**Task goal:** According to the article on the Festi rendering engine, which programming language is the engine written in?

**Provided text:**
########################################

Festi
Festi is a Vulkan based 3D rendering engine written in C++. It is designed primarily for making rapidly changing stop-motion style graphics.
​
The engine uses an embedded python interpreter to read a user-created python script, along with the "festi" python module, to create models and specify keyframes in a scene. It then uses this information to render the scene in a window. The user can fly around the scene, or keyframe a camera to fly around on a specified path. The user can stop, slow down, or reverse the scene, as well as being able to click through frame by frame.
​
This article outlines the process of creating the engine from scratch, and where I want to improve it further.

The Graphics Pipeline

The structure that underpins any rendering engine is the "graphics pipeline". The graphics pipeline consists of a number of stages from which we construct every frame in our scene. In its simplest form, the pipeline takes in vertices such as those that can be found in a wavefront obj model file, into a picture of that 3D object on our 2D screen. Further stages can be added that wrap textures, add lighting, or track shadows. Before we get bogged down in the details of implementing the pipeline in Vulkan, lets briefly discuss how the pipeline works.

########################################

**Data provided:**

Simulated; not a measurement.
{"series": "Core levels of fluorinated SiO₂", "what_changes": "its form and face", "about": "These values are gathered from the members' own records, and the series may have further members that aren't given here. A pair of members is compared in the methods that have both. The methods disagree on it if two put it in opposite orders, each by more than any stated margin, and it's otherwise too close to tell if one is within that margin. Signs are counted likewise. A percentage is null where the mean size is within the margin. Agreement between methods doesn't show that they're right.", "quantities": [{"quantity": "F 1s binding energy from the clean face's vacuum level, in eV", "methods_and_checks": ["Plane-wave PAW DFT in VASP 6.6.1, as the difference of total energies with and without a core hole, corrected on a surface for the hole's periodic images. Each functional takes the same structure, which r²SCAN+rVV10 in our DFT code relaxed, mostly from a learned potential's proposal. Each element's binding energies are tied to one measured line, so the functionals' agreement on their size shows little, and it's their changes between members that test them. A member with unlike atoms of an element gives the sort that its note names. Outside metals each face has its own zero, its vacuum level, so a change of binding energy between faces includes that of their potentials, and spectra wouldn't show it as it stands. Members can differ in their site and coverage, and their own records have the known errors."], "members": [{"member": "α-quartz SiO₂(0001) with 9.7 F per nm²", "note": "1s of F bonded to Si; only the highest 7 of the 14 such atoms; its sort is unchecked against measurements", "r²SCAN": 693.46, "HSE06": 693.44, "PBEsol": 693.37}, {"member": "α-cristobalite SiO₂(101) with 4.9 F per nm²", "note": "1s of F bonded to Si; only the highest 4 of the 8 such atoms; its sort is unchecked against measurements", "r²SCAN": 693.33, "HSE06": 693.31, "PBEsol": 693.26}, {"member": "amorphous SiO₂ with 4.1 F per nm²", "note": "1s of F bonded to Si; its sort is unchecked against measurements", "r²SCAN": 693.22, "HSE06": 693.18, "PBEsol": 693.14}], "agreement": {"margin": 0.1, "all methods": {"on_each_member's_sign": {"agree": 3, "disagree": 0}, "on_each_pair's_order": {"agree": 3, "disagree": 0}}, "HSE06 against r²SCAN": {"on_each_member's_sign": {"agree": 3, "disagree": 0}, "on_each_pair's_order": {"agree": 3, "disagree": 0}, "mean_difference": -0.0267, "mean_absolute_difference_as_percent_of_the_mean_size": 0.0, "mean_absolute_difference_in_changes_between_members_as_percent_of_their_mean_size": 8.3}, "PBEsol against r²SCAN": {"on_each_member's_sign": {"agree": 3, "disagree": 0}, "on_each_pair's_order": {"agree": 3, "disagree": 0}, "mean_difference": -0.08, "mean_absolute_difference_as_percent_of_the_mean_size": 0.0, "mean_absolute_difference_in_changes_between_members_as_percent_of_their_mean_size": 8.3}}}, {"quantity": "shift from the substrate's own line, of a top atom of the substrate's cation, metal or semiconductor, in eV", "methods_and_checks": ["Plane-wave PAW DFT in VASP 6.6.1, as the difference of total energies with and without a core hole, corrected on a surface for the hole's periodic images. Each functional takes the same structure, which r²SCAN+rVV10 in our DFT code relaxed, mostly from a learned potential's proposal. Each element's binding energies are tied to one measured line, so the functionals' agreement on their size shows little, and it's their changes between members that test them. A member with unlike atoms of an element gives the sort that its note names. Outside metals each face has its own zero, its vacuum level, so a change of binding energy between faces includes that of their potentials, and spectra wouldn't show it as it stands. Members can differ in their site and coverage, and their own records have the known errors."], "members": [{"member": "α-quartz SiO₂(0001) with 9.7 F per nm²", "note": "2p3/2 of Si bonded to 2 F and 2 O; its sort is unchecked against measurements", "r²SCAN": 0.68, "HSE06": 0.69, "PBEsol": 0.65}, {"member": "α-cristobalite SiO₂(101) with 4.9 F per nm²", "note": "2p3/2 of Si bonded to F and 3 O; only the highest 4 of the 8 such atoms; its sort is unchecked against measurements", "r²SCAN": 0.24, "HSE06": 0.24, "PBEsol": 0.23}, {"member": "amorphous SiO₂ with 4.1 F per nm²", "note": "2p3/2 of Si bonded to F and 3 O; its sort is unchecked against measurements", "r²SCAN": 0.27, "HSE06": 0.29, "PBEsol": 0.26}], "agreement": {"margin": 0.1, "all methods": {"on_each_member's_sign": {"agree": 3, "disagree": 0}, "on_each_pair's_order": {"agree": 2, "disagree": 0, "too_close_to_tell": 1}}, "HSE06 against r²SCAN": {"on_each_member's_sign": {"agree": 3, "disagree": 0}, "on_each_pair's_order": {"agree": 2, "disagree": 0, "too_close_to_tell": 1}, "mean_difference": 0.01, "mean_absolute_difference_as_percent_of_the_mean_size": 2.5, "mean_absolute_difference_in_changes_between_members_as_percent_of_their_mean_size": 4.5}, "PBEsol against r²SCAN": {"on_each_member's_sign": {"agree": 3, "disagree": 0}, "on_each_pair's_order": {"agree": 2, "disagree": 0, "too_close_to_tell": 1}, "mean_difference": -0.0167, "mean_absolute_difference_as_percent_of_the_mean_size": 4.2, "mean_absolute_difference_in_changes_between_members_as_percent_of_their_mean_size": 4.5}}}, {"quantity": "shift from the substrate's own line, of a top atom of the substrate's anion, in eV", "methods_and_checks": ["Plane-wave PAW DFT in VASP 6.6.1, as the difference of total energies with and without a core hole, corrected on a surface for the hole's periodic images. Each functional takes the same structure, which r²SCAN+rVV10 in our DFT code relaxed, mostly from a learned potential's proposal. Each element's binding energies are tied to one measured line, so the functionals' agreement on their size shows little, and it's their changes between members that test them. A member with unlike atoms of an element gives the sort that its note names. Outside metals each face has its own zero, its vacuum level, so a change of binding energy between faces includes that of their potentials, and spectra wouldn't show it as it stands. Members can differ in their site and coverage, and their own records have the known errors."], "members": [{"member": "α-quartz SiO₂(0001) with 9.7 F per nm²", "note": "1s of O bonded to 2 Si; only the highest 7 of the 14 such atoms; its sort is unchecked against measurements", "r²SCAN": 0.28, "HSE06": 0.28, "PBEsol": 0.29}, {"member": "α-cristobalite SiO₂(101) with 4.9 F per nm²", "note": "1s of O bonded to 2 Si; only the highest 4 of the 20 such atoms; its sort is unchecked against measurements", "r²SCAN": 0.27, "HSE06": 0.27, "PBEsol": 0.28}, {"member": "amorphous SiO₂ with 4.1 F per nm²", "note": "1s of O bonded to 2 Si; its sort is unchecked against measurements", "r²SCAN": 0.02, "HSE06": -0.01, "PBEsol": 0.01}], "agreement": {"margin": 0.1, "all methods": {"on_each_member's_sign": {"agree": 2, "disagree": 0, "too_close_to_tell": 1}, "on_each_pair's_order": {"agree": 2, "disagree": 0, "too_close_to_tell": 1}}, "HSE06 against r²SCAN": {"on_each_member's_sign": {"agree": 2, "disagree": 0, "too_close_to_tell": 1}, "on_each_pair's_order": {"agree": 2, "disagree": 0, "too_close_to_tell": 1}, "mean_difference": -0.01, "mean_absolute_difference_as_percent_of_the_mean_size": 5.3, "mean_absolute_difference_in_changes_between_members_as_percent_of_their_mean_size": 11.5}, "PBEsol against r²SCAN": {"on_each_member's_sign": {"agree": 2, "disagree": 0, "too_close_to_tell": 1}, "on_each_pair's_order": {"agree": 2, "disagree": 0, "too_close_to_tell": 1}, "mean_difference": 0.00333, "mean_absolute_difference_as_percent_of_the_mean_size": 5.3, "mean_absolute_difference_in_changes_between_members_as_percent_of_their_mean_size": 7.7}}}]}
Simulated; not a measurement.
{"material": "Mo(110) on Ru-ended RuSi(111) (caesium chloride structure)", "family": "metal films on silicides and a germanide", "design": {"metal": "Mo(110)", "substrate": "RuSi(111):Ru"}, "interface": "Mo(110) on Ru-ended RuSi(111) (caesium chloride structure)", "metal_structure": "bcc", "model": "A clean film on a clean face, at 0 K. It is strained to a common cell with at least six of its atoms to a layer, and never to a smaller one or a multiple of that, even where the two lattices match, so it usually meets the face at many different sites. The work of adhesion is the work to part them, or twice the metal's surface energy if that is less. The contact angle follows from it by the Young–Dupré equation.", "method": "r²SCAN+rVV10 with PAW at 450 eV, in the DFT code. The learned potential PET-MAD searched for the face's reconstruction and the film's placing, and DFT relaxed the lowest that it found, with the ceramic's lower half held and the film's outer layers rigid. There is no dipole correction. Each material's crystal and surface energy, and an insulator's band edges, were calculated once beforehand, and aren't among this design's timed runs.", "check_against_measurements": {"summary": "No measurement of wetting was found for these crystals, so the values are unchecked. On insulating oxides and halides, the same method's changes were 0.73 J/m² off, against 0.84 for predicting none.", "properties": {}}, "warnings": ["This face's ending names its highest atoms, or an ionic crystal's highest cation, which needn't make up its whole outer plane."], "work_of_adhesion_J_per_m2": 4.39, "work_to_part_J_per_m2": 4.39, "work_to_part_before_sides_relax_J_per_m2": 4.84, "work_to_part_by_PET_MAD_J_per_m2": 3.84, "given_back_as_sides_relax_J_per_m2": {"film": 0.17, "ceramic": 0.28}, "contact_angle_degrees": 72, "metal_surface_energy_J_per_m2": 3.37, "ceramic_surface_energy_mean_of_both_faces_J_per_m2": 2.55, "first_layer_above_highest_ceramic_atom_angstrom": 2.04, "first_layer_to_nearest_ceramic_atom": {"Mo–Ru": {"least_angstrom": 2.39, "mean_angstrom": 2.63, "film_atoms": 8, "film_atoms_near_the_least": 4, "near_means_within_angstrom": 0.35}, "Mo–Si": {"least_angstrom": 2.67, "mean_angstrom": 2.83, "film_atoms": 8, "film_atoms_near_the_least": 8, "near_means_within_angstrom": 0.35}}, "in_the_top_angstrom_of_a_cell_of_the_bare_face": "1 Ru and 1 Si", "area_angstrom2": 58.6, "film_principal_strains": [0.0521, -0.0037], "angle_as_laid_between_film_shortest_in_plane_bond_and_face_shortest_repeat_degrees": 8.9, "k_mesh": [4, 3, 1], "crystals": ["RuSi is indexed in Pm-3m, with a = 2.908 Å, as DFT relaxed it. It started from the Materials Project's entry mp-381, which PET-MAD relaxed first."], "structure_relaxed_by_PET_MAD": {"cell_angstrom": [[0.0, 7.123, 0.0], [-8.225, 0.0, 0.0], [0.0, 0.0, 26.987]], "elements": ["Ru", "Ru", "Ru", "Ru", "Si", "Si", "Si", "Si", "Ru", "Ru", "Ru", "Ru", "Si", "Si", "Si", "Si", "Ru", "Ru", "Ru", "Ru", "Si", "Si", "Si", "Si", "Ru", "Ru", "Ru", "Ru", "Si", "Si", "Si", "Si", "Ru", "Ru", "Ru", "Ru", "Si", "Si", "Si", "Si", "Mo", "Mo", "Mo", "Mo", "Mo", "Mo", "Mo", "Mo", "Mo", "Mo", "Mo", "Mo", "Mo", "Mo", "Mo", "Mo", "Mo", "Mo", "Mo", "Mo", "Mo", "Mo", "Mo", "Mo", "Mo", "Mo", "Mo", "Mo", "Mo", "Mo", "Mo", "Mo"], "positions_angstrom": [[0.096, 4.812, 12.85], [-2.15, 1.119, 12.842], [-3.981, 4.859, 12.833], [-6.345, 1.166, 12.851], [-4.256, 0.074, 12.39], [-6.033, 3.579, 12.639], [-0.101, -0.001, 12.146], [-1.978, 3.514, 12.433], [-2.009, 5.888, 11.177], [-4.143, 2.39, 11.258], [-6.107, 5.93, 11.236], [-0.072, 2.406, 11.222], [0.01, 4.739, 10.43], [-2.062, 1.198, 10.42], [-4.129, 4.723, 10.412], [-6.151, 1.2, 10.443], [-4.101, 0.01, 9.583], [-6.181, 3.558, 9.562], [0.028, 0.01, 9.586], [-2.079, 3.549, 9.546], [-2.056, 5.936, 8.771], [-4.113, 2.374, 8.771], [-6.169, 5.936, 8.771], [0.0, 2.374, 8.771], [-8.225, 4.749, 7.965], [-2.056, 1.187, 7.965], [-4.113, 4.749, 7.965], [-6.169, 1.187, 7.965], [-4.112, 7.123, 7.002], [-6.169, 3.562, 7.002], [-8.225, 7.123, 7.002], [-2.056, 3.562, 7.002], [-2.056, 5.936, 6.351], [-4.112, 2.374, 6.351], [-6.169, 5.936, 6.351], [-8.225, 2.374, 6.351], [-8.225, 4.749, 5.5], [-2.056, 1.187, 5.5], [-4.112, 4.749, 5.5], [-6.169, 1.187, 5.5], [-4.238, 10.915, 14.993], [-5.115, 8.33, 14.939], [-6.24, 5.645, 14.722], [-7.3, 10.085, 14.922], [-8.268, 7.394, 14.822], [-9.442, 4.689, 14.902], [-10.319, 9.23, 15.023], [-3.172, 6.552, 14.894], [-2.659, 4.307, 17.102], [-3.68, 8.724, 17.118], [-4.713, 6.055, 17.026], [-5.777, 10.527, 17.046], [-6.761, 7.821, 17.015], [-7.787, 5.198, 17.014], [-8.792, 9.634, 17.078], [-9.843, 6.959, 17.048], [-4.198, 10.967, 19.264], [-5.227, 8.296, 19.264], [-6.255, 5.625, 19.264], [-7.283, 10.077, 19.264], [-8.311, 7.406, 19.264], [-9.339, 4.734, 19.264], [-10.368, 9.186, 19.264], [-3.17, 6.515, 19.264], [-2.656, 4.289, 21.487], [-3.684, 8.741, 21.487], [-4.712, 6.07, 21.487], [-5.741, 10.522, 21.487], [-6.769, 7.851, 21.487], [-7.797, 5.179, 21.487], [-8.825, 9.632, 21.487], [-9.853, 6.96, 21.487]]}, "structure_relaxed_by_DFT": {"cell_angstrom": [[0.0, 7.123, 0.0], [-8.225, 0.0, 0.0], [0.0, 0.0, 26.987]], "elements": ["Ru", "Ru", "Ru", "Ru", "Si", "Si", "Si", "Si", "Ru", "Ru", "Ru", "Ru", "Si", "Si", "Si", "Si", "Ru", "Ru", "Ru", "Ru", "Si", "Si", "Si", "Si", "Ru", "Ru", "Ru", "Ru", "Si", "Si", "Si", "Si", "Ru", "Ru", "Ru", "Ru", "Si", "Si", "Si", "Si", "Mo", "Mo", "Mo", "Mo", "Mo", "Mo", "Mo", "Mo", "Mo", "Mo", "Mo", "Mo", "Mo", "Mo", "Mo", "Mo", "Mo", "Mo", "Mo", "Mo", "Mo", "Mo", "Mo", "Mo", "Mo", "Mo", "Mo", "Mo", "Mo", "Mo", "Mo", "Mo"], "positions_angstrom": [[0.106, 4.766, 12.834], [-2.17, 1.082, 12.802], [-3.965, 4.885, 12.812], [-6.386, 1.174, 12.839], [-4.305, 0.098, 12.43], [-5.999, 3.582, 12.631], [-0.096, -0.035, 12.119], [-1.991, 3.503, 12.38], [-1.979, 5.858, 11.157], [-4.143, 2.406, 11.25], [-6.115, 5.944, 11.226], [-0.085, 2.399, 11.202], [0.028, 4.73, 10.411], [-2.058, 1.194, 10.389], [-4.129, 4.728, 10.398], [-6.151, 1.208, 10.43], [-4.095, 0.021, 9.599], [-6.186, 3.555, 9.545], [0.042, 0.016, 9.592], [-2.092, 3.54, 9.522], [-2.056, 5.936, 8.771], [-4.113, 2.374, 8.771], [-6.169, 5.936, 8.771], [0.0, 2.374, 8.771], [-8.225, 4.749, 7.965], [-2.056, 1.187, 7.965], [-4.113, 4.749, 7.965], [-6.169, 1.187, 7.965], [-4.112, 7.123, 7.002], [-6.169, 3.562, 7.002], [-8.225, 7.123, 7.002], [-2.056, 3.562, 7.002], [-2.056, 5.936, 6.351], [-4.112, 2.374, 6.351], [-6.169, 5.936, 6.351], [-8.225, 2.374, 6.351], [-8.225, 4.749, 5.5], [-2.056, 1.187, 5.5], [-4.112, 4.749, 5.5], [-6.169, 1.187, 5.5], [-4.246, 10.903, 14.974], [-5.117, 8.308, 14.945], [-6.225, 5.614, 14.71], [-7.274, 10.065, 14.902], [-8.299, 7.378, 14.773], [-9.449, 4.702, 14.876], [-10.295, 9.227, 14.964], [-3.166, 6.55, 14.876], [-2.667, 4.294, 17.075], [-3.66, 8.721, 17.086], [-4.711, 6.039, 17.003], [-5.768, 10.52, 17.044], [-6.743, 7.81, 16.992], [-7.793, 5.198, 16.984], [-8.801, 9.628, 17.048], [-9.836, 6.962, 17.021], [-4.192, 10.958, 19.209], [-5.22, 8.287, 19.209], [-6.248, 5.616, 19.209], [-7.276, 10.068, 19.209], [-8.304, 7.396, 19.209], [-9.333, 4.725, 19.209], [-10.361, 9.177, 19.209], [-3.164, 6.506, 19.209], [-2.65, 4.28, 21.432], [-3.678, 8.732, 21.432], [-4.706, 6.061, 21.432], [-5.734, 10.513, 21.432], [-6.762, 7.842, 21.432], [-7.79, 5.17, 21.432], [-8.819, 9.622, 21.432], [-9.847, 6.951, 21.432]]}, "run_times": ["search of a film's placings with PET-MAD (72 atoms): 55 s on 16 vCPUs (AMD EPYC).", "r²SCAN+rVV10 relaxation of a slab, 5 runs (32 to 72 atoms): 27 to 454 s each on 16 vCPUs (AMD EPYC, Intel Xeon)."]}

########################################

**Output of the task:** C++